Algorithm for Source Control System? - c#

I need to write a simple source control system and wonder what algorithm I would use for file differences?
I don't want to look into existing source code due to license concerns. I need to have it licensed under MPL so I can't look at any of the existing systems like CVS or Mercurial as they are all GPL licensed.
Just to give some background, I just need some really simple functions - binary files in a folder. no subfolders and every file behaves like it's own repository. No Metadata except for some permissions.
Overall really simple stuff, my single concern really is how to store only the differences of a file from revision to revision without wasting too much space but also without being too inefficient (Maybe store a full version every X changes, a bit like Keyframes in Videos?)

Longest Common Subsequence algorithms are the primary mechanism used by diff-like tools, and can be leveraged by a source code control system.
"Reverse Deltas" are a common approach to storage, since you primarily need to move backwards in time from the most recent revision.
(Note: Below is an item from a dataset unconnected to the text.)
at least 0.15 eV. Its barrier is r²SCAN's highest saddle over the start, with no zero-point energy or correction for images. Where it has several, another may be higher in a hybrid or with its zero-point energy, and so slower. Its end may fall further. A single hop may be undone, so these aren't the activation energies of diffusion. A hop is a site's lowest of its sort in r²SCAN, even where the defect would sooner ionise. A site has no value where none of that sort was converged, so those that have one needn't be typical. Nor has it one in a method in which the hop is shallow, with a filled level at its start or saddle over the conduction edge or within 0.3 eV of it. Two sites that lead to one form count once. The methods share their sites, so they can agree on a difference that is only the sites' scatter, and the margin is only about one standard error of a difference. Against the RPA at the same structures, 36 barriers of defects with H were on average 12% lower in r²SCAN, and 7 to 8% in HSE06 and DD-PBE0, while HISS's scattered by 12%. For 24 of bare vacancies, the root mean square difference was 5% in HSE06 and DD-PBE0, 10% in r²SCAN and 14% in HISS. Converged again in cells eight times as large, in r²SCAN at the lower cutoff, 61 barriers moved by 0.10 eV (root mean square; 12% of their mean), and most where the defect rearranges the film widely. Nine more had saddles whose filled level lay over r²SCAN's conduction edge or within 0.3 eV of it, and at least four of those ionised. Even with their electrons kept at the defect, the nine fell by 25% on average (17% in HSE06 at those structures), and two by over 75%. We found no measurement of single hops in a film, or of H⁻'s, so only H⁺'s long-range diffusion was tested. For H⁺ in crystalline In₂O₃, HSE06's diffusivity at 450 °C was 6 times the measured one, within our bar of 30 times, but its activation energy was 44% (0.21 eV) too high, which misses our bar of 25%. In amorphous InGaZnO₄, HSE06's diffusivity (a geometric mean of eight cells) was off from four measured ones by a factor of 14 (from the logarithms' root mean square), within the bar of 30, being about 60 times too low at 100 °C and 9 times too high at 400. Its activation energy was 61% (0.49 eV) over the slope through those four, which misses the bar of 25%, and the other methods' were 52 to 73% over. The four are from one study, by way of a later paper's figure, of films rich in H whose ratio we took to be 1:1:1, and don't lie on one line: deuterium's slope up to 200 °C is 0.89 eV, and H's from 300 °C is 1.29. In crystalline ZnO, where we set no bar as measured slopes disagree, HSE06's diffusivity at 300 °C was about 85 times two measured ones, which traps may lower. Models of films' anneals and transistors' drift that were built on like calculations have missed their tests against measurements."], "members": [{"member": "In:Ga:Zn = 1:0:2, cooled at 10 K/ps", "note": "Over 5 of 28 sites, with a standard error of about 0.06. In r²SCAN the defect would probably ionise first at 1 of them, and the hop is shallow at 5 of them, where a larger cell would probably lower its barrier.", "HSE06": 1.05, "DD-PBE0": 1.06, "HISS": 1.21}, {"member": "In:Ga:Zn = 1:1:2, cooled at 30 K/ps", "note": "Over 11 of 32 sites, with a standard error of about 0.10. In r²SCAN the defect would probably ionise first at 2 of them, and the hop is shallow at 9 of them, where a larger cell would probably lower its barrier.", "HSE06": 1.27, "DD-PBE0": 1.32, "HISS": 1.48, "HSE06, relaxed": 1.27}, {"member": "In:Ga:Zn = 1:3:2, cooled at 10 K/ps", "note": "Over 21 of 32 sites, with a standard error of about 0.07. In r²SCAN the defect would probably ionise first at 2 of them, and the hop is shallow at 7 of them, where a larger cell would probably lower its barrier.", "HSE06": 1.1, "DD-PBE0": 1.14, "HISS": 1.25, "HSE06, relaxed": 1.1}], "agreement": {"margin": 0.14, "all methods": {"on_each_member's_sign": {"agree": 3, "disagree": 0}, "on_each_pair's_order": {"agree": 2, "disagree": 0, "too_close_to_tell": 1}}, "DD-PBE0 against HSE06": {"on_each_member's_sign": {"agree": 3, "disagree": 0}, "on_each_pair's_order": {"agree": 2, "disagree": 0, "too_close_to_tell": 1}, "mean_difference": 0.0333, "mean_absolute_difference_as_percent_of_the_mean_size": 2.9, "mean_absolute_difference_in_changes_between_members_as_percent_of_their_mean_size": 18.2}, "HISS against HSE06": {"on_each_member's_sign": {"agree": 3, "disagree": 0}, "on_each_pair's_order": {"agree": 2, "disagree": 0, "too_close_to_tell": 1}, "mean_difference": 0.173, "mean_absolute_difference_as_percent_of_the_mean_size": 15.2, "mean_absolute_difference_in_changes_between_members_as_percent_of_their_mean_size": 27.3}, "HSE06, relaxed against HSE06": {"on_each_member's_sign": {"agree": 2, "disagree": 0}, "on_each_pair's_order": {"agree": 1, "disagree": 0}, "mean_difference": 0.0, "mean_absolute_difference_as_percent_of_the_mean_size": 0.0, "mean_absolute_difference_in_changes_between_members_as_percent_of_their_mean_size": 0.0}}}, {"quantity": "the mean over sites of log10 of the rate per second of the lowest hop found at charge −1 (from H on metal to a hydroxyl), at 400 °C", "methods_and_checks": ["Plane-wave PAW DFT, in periodic amorphous cells of about 72 metal atoms that a learned potential quenched and r²SCAN relaxed. r²SCAN found the structures, and the hybrids are single points there. DD-PBE0 has 1/ε∞ of exact exchange, and HISS is a double range-separated hybrid. \"HSE06, relaxed\" is no single point, but has each structure converged again in HSE06. At each charge DFT relaxed starting structures about the site, and for a full shell that stayed there a learned potential proposed more. The lowest form at the site was taken, which needn't be the lowest in the cell. Where hops were searched, it then settled, step by step, into any lower minimum that it reaches, with its electrons kept, over less than 0.2 eV or before any hop, and values are for the settled form unless they say otherwise. H was searched throughout one sphere, of radius 3.5 Å about an O, so its forms lie at different places. At +1 it's a hydroxyl. At −1 it was searched as H⁻ on metal, and separately as a hydroxyl beside two electrons that metals trap, and a level takes the lower of those in each method unless it says otherwise. That second search mostly began by drawing two metals together as the O between them made way. It had no learned potential, hops or settling, so how fast its form arises is unknown, and charge 0 wasn't started from it. A hop moves an O or H by over 1.5 Å to another site, or changes what an H is bonded to. It keeps any trapped electrons all the way, and in r²SCAN has a barrier back of at least 0.15 eV. Its barrier is r²SCAN's highest saddle over the start, with no zero-point energy or correction for images. Where it has several, another may be higher in a hybrid or with its zero-point energy, and so slower. Its end may fall further. A single hop may be undone, so these aren't the activation energies of diffusion. A hop is a site's lowest of its sort in r²SCAN, even where the defect would sooner ionise. A site has no value where none of that sort was converged, so those that have one needn't be typical. Nor has it one in a method in which the hop is shallow, with a filled level at its start or saddle over the conduction edge or within 0.3 eV of it. Rates are from harmonic transition-state theory with quantum modes, times Skodje and Truhlar's tunnelling factor for a parabolic barrier. A prefactor is the rate over exp(−barrier/kT), so it includes the zero-point energy, which the barrier leaves out. Every method's rate has r²SCAN's prefactor, in which any other mode within 15 cm⁻¹ of zero counts as 15. Two sites that lead to one form count once. The methods share their sites, so they can agree on a difference that is only the sites' scatter, and the margin is only about one standard error of a difference. Against the RPA at the same structures, 36 barriers of defects with H were on average 12% lower in r²SCAN, and 7 to 8% in HSE06 and DD-PBE0, while HISS's scattered by 12%. For 24 of bare vacancies, the root mean square difference was 5% in HSE06 and DD-PBE0, 10% in r²SCAN and 14% in HISS. Converged again in cells eight times as large, in r²SCAN at the lower cutoff, 61 barriers moved by 0.10 eV (root mean square; 12% of their mean), and most where the defect rearranges the film widely. Nine more had saddles whose filled level lay over r²SCAN's conduction edge or within 0.3 eV of it, and at least four of those ionised. Even with their electrons kept at the defect, the nine fell by 25% on average (17% in HSE06 at those structures), and two by over 75%. We found no measurement of single hops in a film, or of H⁻'s, so only H⁺'s long-range diffusion was tested. For H⁺ in crystalline In₂O₃, HSE06's diffusivity at 450 °C was 6 times the measured one, within our bar of 30 times, but its activation energy was 44% (0.21 eV) too high, which misses our bar of 25%. In amorphous InGaZnO₄, HSE06's diffusivity (a geometric mean of eight cells) was off from four measured ones by a factor of 14 (from the logarithms' root mean square), within the bar of 30, being about 60 times too low at 100 °C and 9 times too high at 400. Its activation energy was 61% (0.49 eV) over the slope through those four, which misses the bar of 25%, and the other methods' were 52 to 73% over. The four are from one study, by way of a later paper's figure, of films rich in H whose ratio we took to be 1:1:1, and don't lie on one line: deuterium's slope up to 200 °C is 0.89 eV, and H's from 300 °C is 1.29. In crystalline ZnO, where we set no bar as measured slopes disagree, HSE06's diffusivity at 300 °C was about 85 times two measured ones, which traps may lower. Models of films' anneals and transistors' drift that were built on like calculations have missed their tests against measurements."], "members": [{"member": "In:Ga:Zn = 1:0:2, cooled at 10 K/ps", "note": "Over 5 of 28 sites, with a standard error of about 0.33. In r²SCAN the defect would probably ionise first at 1 of them, and the hop is shallow at 5 of them, where a larger cell would probably lower its barrier.", "HSE06": 6.0, "DD-PBE0": 5.9, "HISS": 4.8}, {"member": "In:Ga:Zn = 1:1:2, cooled at 30 K/ps", "note": "Over 11 of 32 sites, with a standard error of about 0.73. In r²SCAN the defect would probably ionise first at 2 of them, and the hop is shallow at 9 of them, where a larger cell would probably lower its barrier.", "HSE06": 4.5, "DD-PBE0": 4.2, "HISS": 3.0, "HSE06, relaxed": 4.5}, {"member": "In:Ga:Zn = 1:3:2, cooled at 10 K/ps", "note": "Over 21 of 32 sites, with a standard error of about 0.53. In r²SCAN the defect would probably ionise first at 2 of them, and the hop is shallow at 7 of them, where a larger cell would probably lower its barrier.", "HSE06": 5.3, "DD-PBE0": 5.0, "HISS": 4.2, "HSE06, relaxed": 5.3}], "agreement": {"margin": 1.03, "all methods": {"on_each_member's_sign": {"agree": 3, "disagree": 0}, "on_each_pair's_order": {"agree": 1, "disagree": 0, "too_close_to_tell": 2}}, "DD-PBE0 against HSE06": {"on_each_member's_sign": {"agree": 3, "disagree": 0}, "on_each_pair's_order": {"agree": 1, "disagree": 0, "too_close_to_tell": 2}, "mean_difference": -0.233, "mean_absolute_difference_as_percent_of_the_mean_size": 4.4, "mean_absolute_difference_in_changes_between_members_as_percent_of_their_mean_size": null}, "HISS against HSE06": {"on_each_member's_sign": {"agree": 3, "disagree": 0}, "on_each_pair's_order": {"agree": 1, "disagree": 0, "too_close_to_tell": 2}, "mean_difference": -1.27, "mean_absolute_difference_as_percent_of_the_mean_size": 24.1, "mean_absolute_difference_in_changes_between_members_as_percent_of_their_mean_size": null}, "HSE06, relaxed against HSE06": {"on_each_member's_sign": {"agree": 2, "disagree": 0}, "on_each_pair's_order": {"agree": 0, "disagree": 0, "too_close_to_tell": 1}, "mean_difference": 0.0, "mean_absolute_difference_as_percent_of_the_mean_size": 0.0, "mean_absolute_difference_in_changes_between_members_as_percent_of_their_mean_size": null}}}]}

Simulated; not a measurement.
{"series": "Wet etching of Si(OH)₃–OSiH₃, with 3 further water molecules", "what_changes": "the etchant", "about": "These values are gathered from the members' own records, and the series may have further members that aren't given here. A pair of members is compared in the methods that have both. The methods disagree on it if two put it in opposite orders, each by more than any stated margin, and it's otherwise too close to tell if one is within that margin. Signs are counted likewise. A percentage is null where the mean size is within the margin. Agreement between methods doesn't show that they're right.", "quantities": [{"quantity": "the free-energy barrier at 25 °C, in kJ/mol, as the largest rise from the separate reactants, their complex or an intermediate", "methods_and_checks": ["Each cluster is a free molecule, whose name gives the bond that breaks after a dash, or as atoms 1 and 2 of its SMILES, and one step's rate isn't a film's etch rate. The functionals' values are def2-TZVPD single points by PySCF 2.15.1, in SMD water unless another continuum is named, on B3LYP-D4's structures, which a learned potential proposed, and with B3LYP-D4's vibrations. Any CCSD(T) is Psi4 1.11's DLPNO, with MP2's correction to the basis limit and ωB97M-V's solvation. The separate reactants are the cluster alone, and the etchant with its waters, each at 1 mol/L but for water, which is pure. These calculations missed their check against measurements. ωB97M-V's barriers are 14 kJ/mol (18%) off on average for molecules in water, and order 50 of 53 clearly different pairs rightly, but its differences are about as far off as the measured ones are large. Against films' etch rates it's 29 kJ/mol (31%) off for Si, Ge and their compounds, and 41 (51%) too low for metals' oxides. It orders only 25 of 35 clear pairs of films rightly, and wrongly makes nitride faster than silica in dilute HF, and Ge slower than Si in H₂O₂.", {"for": ["OH⁻", "H₃O⁺ (hydrolysis)", "water, helped by HF", "water, helped by F⁻", "water, helped by H₃PO₄", "water, helped by H₂PO₄⁻", "water, helped by H₂SO₄", "water, helped by NH₃", "water, helped by NH₄⁺", "water, helped by ethylenediamine", "OH⁻ with N(CH₃)₄⁺", "water, helped by acetic acid"], "about": "Water's own path also runs in such a bath, so a barrier above water's doesn't mean that this etchant slows the step."}, {"for": ["H₃O⁺ (hydrolysis)"], "about": "H₃O⁺ has to stay beside the bond, and one of its own few waters attacks. In our cases on Si with three waters in which the proton ends on water, its products lie about 30 kJ/mol above the same products of water alone, so its barrier is probably too high too."}, {"for": ["two HF", "HF with H₃O⁺", "F⁻ with NH₄⁺", "HF₂⁻ with NH₄⁺", "HF with HCl", "HF with acetic acid", "HF with H₃PO₄", "H₃PO₄ with H₃O⁺", "H₂SO₄", "water, helped by H₂SO₄", "HCl", "OH⁻ with N(CH₃)₄⁺"], "about": "The etchant's parts start together, and the cost of bringing them together from a dilute bath is left out."}], "members": [{"member": "water", "note": "Associative.", "ωB97M-V": 85.5, "PBE0-D3(BJ)": 79.7, "r²SCAN-D4": 72.7, "LC-ωPBE-D3(BJ)": 84.4, "CCSD(T)": 95.3, "ωB97M-V in C-PCM": 92.6}, {"member": "OH⁻", "note": "Associative.", "ωB97M-V": 55.4, "PBE0-D3(BJ)": 64.0, "r²SCAN-D4": 57.9, "LC-ωPBE-D3(BJ)": 59.8, "CCSD(T)": 57.9, "ωB97M-V in C-PCM": 52.2}, {"member": "H₃O⁺ (hydrolysis)", "note": "Associative.", "ωB97M-V": 85.4, "PBE0-D3(BJ)": 86.2, "r²SCAN-D4": 81.3, "LC-ωPBE-D3(BJ)": 86.9, "CCSD(T)": 91.8, "ωB97M-V in C-PCM": 84.5}, {"member": "HF", "note": "Associative.", "ωB97M-V": 56.7, "PBE0-D3(BJ)": 58.3, "r²SCAN-D4": 49.1, "LC-ωPBE-D3(BJ)": 59.0, "CCSD(T)": 66.8, "ωB97M-V in C-PCM": 67.5}, {"member": "F⁻", "note": "Associative.", "ωB97M-V": 57.1, "PBE0-D3(BJ)":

Patience Diff is a good algorithm for finding deltas between two files that are likely to make sense to people. This often gives better results than the naive "longest common subsequence" algorithm, but results are subjective.
Having said that, many modern revision control systems store complete files at each stage, and compute the actual differences later, only when needed. For binary files (which probably aren't terribly compressible), you may find that storing reverse deltas might be ultimately more efficient.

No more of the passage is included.